### Exercise goal
If a line in the data holds the string "frequency", list it.

### Data
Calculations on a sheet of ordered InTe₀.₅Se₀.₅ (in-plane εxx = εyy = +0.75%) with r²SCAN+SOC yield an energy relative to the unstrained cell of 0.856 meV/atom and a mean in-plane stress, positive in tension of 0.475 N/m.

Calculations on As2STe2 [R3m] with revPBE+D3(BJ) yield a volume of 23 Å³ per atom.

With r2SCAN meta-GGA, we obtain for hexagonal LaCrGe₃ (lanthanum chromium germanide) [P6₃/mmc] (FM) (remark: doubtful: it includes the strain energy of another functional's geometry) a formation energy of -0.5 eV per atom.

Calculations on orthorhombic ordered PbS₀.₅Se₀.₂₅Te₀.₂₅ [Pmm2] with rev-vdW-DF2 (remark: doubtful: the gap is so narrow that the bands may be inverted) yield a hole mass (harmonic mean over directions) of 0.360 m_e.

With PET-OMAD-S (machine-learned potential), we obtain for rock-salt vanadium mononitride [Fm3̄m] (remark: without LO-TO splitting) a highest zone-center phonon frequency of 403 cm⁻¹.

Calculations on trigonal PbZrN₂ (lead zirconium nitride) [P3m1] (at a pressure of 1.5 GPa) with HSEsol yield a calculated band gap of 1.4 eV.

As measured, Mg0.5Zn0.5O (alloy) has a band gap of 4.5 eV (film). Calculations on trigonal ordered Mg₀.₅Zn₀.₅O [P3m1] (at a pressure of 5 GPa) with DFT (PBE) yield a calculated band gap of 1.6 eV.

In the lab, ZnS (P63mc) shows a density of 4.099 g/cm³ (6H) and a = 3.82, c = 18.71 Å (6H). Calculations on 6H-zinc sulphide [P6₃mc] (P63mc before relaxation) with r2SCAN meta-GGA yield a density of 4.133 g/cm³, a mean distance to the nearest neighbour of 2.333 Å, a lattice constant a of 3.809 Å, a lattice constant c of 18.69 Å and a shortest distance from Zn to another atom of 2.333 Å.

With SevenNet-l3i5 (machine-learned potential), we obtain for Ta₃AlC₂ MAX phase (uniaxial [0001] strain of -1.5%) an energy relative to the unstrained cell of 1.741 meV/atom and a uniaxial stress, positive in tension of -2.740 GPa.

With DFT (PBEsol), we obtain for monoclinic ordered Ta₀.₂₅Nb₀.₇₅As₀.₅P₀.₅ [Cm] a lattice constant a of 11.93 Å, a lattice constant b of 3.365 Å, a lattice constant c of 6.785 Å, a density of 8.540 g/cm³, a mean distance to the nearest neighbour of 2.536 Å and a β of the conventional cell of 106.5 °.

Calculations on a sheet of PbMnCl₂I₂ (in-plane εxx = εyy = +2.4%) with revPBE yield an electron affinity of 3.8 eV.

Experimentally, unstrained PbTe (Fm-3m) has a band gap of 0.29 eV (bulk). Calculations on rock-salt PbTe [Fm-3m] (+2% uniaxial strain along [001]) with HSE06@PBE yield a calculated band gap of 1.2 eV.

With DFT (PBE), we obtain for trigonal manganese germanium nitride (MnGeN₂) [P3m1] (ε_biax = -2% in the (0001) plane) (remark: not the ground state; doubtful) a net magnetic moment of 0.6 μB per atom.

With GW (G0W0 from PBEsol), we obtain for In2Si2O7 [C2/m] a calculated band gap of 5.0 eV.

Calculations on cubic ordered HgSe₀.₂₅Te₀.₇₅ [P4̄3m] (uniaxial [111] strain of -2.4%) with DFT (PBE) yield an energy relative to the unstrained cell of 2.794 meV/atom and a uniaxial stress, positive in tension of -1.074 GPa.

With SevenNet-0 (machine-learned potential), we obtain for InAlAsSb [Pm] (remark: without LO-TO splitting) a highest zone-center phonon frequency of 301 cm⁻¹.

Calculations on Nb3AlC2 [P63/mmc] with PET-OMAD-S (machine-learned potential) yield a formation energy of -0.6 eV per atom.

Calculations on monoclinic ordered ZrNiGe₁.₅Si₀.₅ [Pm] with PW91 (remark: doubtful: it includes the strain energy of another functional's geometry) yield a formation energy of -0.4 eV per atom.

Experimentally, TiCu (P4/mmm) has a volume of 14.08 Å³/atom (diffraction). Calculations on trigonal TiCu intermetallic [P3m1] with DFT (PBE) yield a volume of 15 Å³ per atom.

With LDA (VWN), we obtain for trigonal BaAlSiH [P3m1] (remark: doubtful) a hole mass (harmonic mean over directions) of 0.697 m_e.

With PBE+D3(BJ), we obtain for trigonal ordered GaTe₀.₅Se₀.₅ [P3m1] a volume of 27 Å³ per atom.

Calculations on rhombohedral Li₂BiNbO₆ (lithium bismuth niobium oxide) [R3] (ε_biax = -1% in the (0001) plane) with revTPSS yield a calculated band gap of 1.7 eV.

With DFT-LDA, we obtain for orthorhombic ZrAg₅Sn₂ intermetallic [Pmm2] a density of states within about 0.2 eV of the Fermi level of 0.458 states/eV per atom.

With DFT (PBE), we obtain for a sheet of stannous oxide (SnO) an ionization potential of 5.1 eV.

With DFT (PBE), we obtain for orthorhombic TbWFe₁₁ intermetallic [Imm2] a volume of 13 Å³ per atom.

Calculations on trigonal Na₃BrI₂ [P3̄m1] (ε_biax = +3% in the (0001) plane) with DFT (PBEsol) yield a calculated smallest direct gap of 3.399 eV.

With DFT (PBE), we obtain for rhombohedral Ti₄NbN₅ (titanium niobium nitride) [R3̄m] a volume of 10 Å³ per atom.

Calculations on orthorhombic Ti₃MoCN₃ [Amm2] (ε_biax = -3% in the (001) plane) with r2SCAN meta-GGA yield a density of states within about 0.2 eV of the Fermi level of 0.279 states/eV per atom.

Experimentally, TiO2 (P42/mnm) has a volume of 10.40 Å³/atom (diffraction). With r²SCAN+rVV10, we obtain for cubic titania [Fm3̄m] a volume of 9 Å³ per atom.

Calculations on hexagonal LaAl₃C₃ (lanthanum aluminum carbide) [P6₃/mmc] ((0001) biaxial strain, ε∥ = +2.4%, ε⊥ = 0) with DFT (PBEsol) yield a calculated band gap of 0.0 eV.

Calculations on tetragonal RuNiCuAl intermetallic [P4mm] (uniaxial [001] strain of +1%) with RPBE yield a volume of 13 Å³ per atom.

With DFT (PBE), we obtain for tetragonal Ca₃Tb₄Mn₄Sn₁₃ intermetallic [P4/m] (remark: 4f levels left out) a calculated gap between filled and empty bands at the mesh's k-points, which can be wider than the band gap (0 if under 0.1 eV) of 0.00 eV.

### Exercise solution
With PET-OMAD-S (machine-learned potential), we obtain for rock-salt vanadium mononitride [Fm3̄m] (remark: without LO-TO splitting) a highest zone-center phonon frequency of 403 cm⁻¹.
With SevenNet-0 (machine-learned potential), we obtain for InAlAsSb [Pm] (remark: without LO-TO splitting) a highest zone-center phonon frequency of 301 cm⁻¹.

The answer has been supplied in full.